Perino has his columns; his cusped pointed arches with high gables above them; his tabernacles, pinnacles, and pyramidal roof, with an equestrian statue on the summit; but his lines are simple, direct, and unbroken, though enriched here and there with reliefs and figures. In Bonino's the columns are richly carved, the arches lavishly cusped, the tympanum filled with sculptured medallions. The tabernacles are richer and more emphatically Gothic in their lengthened lines and multiplied pinnacles. The figures even have grown into more true proportions, and are elongated into gracefulness. Every inch of the whole design is foliated and rich to a degree--as beautiful a bit of Gothic sculpture as any German or English cathedral can show, but yet the work of pure Italians, and men of the Comacine Guild.
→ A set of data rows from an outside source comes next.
# A fitted model's guesses for real and hypothetical materials

compound, space group, theory, double refraction for 589 nm light
CeNF, P4/nmm, ML-r2SCAN shifted to the HSE06 gap, 0.5
MnSb2PtO8, P1, ML-r2SCAN+U shifted to the HSE06 gap, 0.3
Ra3WO6, Cc, ML-r2SCAN shifted to the HSE06 gap, 0.020
RbKAl2Cl8, R-3, ML-r2SCAN+rVV10 shifted to the HSE06 gap, 0.003
BaNiCuF6, Imma, ML-r2SCAN+U shifted to the HSE06 gap, 0.04
Rb3KCu2Sb2, "Pm, No. 6", ML-r2SCAN+rVV10 shifted to the HSE06 gap, 0.9
FeNiSbS3O, "P3_1, No. 144", ML-r2SCAN+U shifted to the HSE06 gap, 0.8
C8H20N2O4, "P-1, No. 2", ML-r2SCAN+rVV10 shifted to the HSE06 gap, 0.09
Mg2GeSe2S2, "I-4, No. 82", ML-r2SCAN+rVV10 shifted to the HSE06 gap, 0.05
Na3BiSc2Se6, "C2/m, No. 12", ML-r2SCAN+rVV10 shifted to the HSE06 gap, 0.3
C12H26Cl2Sb2O4Sc, "P-1, No. 2", ML-r2SCAN+rVV10 shifted to the HSE06 gap, 0.12
P16H14N8S2, "P2_1/c, No. 14", ML-r2SCAN+rVV10 shifted to the HSE06 gap, 0.18
C3H9Cl3As2, "P2_1/c, No. 14", ML-r2SCAN+rVV10 shifted to the HSE06 gap, 0.11
Rb2PdSb2, Imm2, ML-r2SCAN shifted to the HSE06 gap + SOC, 1.0
Tl4TiO4, Pnma, ML-r2SCAN+rVV10 shifted to the HSE06 gap, 0.09
C4H9CaF2N3O11, "P-1, No. 2", ML-r2SCAN+rVV10 shifted to the HSE06 gap, 0.21
Cs3NaZr2Te3I6, P63/mmc, ML-r2SCAN+rVV10 shifted to the HSE06 gap, 0.4
La4NiO8, Cmmm, ML-r2SCAN+U shifted to the HSE06 gap, 0.22
In2GeSe2, P-3m1, ML-r2SCAN+rVV10 shifted to the HSE06 gap, 0.23
CsCoYTe3, Cmcm, ML-r2SCAN+rVV10 shifted to the HSE06 gap, 0.7
CaBi2NiO6, P21/c, ML-r2SCAN+U shifted to the HSE06 gap, 0.3
Te9H12N2O6, "P1, No. 1", ML-r2SCAN+rVV10 shifted to the HSE06 gap, 0.6
NaLi7V8O24, "P1, No. 1", ML-r2SCAN+rVV10 shifted to the HSE06 gap, 0.10
C10H18O4Sn2, "P-1, No. 2", ML-r2SCAN+rVV10 shifted to the HSE06 gap, 0.14
thallium trifluoride, "Cmcm, No. 63", ML-r2SCAN shifted to the HSE06 gap, 0.05
C3H7Cl2YO2Pb, "P2_1/c, No. 14", ML-r2SCAN shifted to the HSE06 gap + SOC, 0.06
AgGeCrS4, "Imma, No. 74", ML-r2SCAN shifted to the HSE06 gap, 0.21
Co7Si3C14Se14N18, "P1, No. 1", ML-r2SCAN+rVV10 shifted to the HSE06 gap, 0.4
ordered Mg0.2Cd0.8Te, "R3m, No. 160", ML-r2SCAN shifted to the HSE06 gap + SOC, 0.020
Ni3Cl4F2, "Pmn2_1, No. 31", ML-r2SCAN+U shifted to the HSE06 gap, 0.08
K6MnS4, P63mc, ML-r2SCAN+rVV10 shifted to the HSE06 gap, 0.012
RbAg2I2Cl, "P312, No. 149", ML-r2SCAN+rVV10 shifted to the HSE06 gap, 0.05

(Tb,Y)Ox-inserted amorphous SiO₂/HfO₂ (inserted cations: 75% Tb, 25% Y)
functional: ML-r2SCAN
remark: a learned potential made the glass; this method failed a lab check; the HfO2 is largely crystalline
ΔVt: -0.409 V

amorphous SiO2/HfO2 with an oxide layer of Ho
functional: ML-r2SCAN
remark: a learned potential made the glass; this method failed a lab check; the HfO2 is largely crystalline
ΔVt: -0.340 V

amorphous SiO2/HfO2 with an oxide layer of 75% Dy and 25% Po
functional: ML-r2SCAN
remark: a learned potential made the glass; this method failed a lab check; the HfO2 is largely crystalline
ΔVt: -0.684 V

amorphous SiO2/HfO2 with an oxide layer of 75% Nd and 25% Y
functional: ML-r2SCAN
remark: a learned potential made the glass; this method failed a lab check; the HfO2 is largely crystalline
ΔVt: -0.545 V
Output of a DFT surrogate for possibly hypothetical materials

melt-quenched amorphous In0.44Sn0.26Sr0.25Al0.05O1.505 by ML-r2SCAN+rVV10 (remark: a learned potential made the glass) → density 6.0 g/cm^3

Learned estimates of DFT results for real and hypothetical materials (not first-principles results):

With ML-r2SCAN+rVV10, we obtain for the zinc(0001)–hafnium germanate (112) (scheelite structure) interface (remark: this method failed a lab check) a work of separation of 1.16 J/m². With ML-r2SCAN+rVV10, we obtain for the titanium aluminide (101)–tantalum pentoxide (111) (B-type pentoxide structure) interface (remark: this method failed a lab check) a work of separation of 1.83 J/m². Calculations on Os(0001) on Si2N2O(110) (sinoite structure) with ML-r2SCAN+rVV10 (remark: this method failed a lab check) yield a work of separation of 2.12 J/m². With ML-r2SCAN+rVV10, we obtain for the strontium(111)–lanthanum scandate (001) (orthorhombic perovskite structure) interface (remark: this method failed a lab check) a work of separation of 0.95 J/m².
Properties predicted by machine learning for real and hypothetical materials (not simulated directly).

ML-r²SCAN run on TbAuGe in P63mc (remark: 4f levels left out) finished: predicted band-gap energy = 0.00 eV
ML-r²SCAN run on monoclinic AcLa4Y4Pt in C2, monoclinic finished: predicted band-gap energy = 0.00 eV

MgHfN₂ in I4₁/amd, iron substituting for hafnium by an ML model of the study of a defect (r2SCAN, against HSE06's band edges) (remark: further charges may be stable) -> defect formation enthalpy at mid-gap EF under the growth conditions most favourable to the defect 2.4 eV
Al₈SbAs₇ in F-43m, magnesium substituting for aluminum by an ML model of the study of a defect (r2SCAN, against HSE06's band edges, with one trapped carrier's self-interaction removed) (remark: further charges may be stable) -> defect formation enthalpy at mid-gap EF under the growth conditions most favourable to the defect 0.8 eV
dysprosium(III) oxide in C2/m, calcium substituting for dysprosium, in the growth that favours it most by ML-r2SCAN with HSE06 band edges (remark: further charges may be stable) -> defect formation energy with EF halfway between the VBM and CBM -0.4 eV
zinc diphosphide in P2₁/c, silicon substituting for phosphorus by an ML model of the study of a defect (r2SCAN, against HSE06's band edges) (remark: further charges may be stable) -> defect formation enthalpy at mid-gap EF under the growth conditions most favourable to the defect 1.3 eV
Ba₃Al₁₂S₂₀ in Pmn2₁, silver interstitial defect by an ML model of the study of a defect (r2SCAN+rVV10, against HSE06's band edges) (remark: further charges may be stable) -> defect formation enthalpy at mid-gap EF under the growth conditions most favourable to the defect 0.8 eV
AgCuHgSnTe₄ in I-4, sulfur interstitial defect by an ML model of the study of a defect (r2SCAN, against HSE06's band edges) (remark: further charges may be stable) -> defect formation enthalpy at mid-gap EF under the growth conditions most favourable to the defect 1.6 eV
CaGe4O9 in C2, Ca on Ge's site, in the growth that favours it most by ML-r2SCAN with HSE06 band edges (remark: further charges may be stable) -> defect formation energy with EF halfway between the VBM and CBM 4.1 eV
Hg₂CdTe₂S in P-1, bromine interstitial defect by an ML model of the study of a defect (r2SCAN+rVV10, against HSE06's band edges) (remark: further charges may be stable) -> defect formation enthalpy at mid-gap EF under the growth conditions most favourable to the defect 1.2 eV
PrNdF6 in Pmc21, O on F's site, in the growth that favours it most by ML-r2SCAN with HSE06 band edges (remark: further charges may be stable) -> defect formation energy with EF halfway between the VBM and CBM 0.8 eV
Ga2Se3 in Cc, Mg on Ga's site, in the growth that favours it most by ML-r2SCAN with HSE06 band edges (remark: further charges may be stable) -> defect formation energy with EF halfway between the VBM and CBM 0.3 eV
GeSiO₄ in P3₁21, fluorine interstitial defect by an ML model of the study of a defect (r2SCAN, against HSE06's band edges) (remark: further charges may be stable) -> defect formation enthalpy at mid-gap EF under the growth conditions most favourable to the defect 2.2 eV
Ca3(BO3)As in P63/mmc, O on As's site, in the growth that favours it most by ML-r2SCAN with HSE06 band edges (remark: further charges may be stable) -> defect formation energy with EF halfway between the VBM and CBM 2.3 eV
P2Se2O9 in Cc, Se vacancy, in the growth that favours it most by ML-r2SCAN with HSE06 band edges (remark: further charges may be stable) -> defect formation energy with EF halfway between the VBM and CBM 2.9 eV
CuVO₃ in R-3, tungsten substituting for vanadium by an ML model of the study of a defect (r2SCAN, against HSE06's band edges) (remark: further charges may be stable) -> defect formation enthalpy at mid-gap EF under the growth conditions most favourable to the defect 0.6 eV
CaZnTe2O7 in Ama2, Ca vacancy, in the growth that favours it most by ML-r2SCAN with HSE06 band edges (remark: further charges may be stable) -> defect formation energy with EF halfway between the VBM and CBM 2.9 eV
dimagnesium silicate in Cmc2₁, boron substituting for silicon, in the growth that favours it most by ML-r2SCAN with HSE06 band edges (remark: further charges may be stable) -> defect formation energy with EF halfway between the VBM and CBM 0.7 eV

The sepulchral monument of Gian Galeazzo Visconti in the Certosa of Pavia is of an entirely different style to those of the Scaligers. It is principally the work of Gio. Antonio Amedeo, and has the same ornate Renaissance style as the façade of the Certosa in which he assisted. An arched base contains the sarcophagus, on which rests the beautiful and dignified figure of the Duke, guarded at head and foot by classic angels. Above this is a statue of the Virgin and Child in a central niche, flanked by reliefs of scenes from the life of the Duke. The whole surface of the marble is covered with sculpture, but of a style removed as far as the poles from the work of the Comacine Guild, 800 years back. There all was life and _naïveté_, here all is classical decorum and convention. Pilasters covered with armour and coats of mail like a Roman trophy, friezes of set garlands and shields like a Roman pediment, vases with conventional plants rising stiffly out of them. The severe architectural lines are straight and unbroken; here are no Gothic pinnacles and graceful shrines, no ornamental gables or pyramids, only the plain arch and pediment classically set and correct. The Italians had revived the Roman; and the Renaissance style was the result. Comacine art began with true Roman, and ended with a return to a false classicism, that with rule and line crushed out the life of the rich Gothic floriation.
FOOTNOTES:
[192] Symonds, _The Renaissance, etc. Fine Arts_, chap. iii. p. 77.
[193] Ciampi, _Notizie inedite della Sagrestia Pistojese_. Firenze.
[194] Merzario, _I Maestri Comacini_, Vol. I. chap. v. p. 177.
[195] Ruskin, _Val d'Arno_, p. 17.
[196] This must have been another scion of the Buoni family, probably a small man, and therefore called "Little Buono."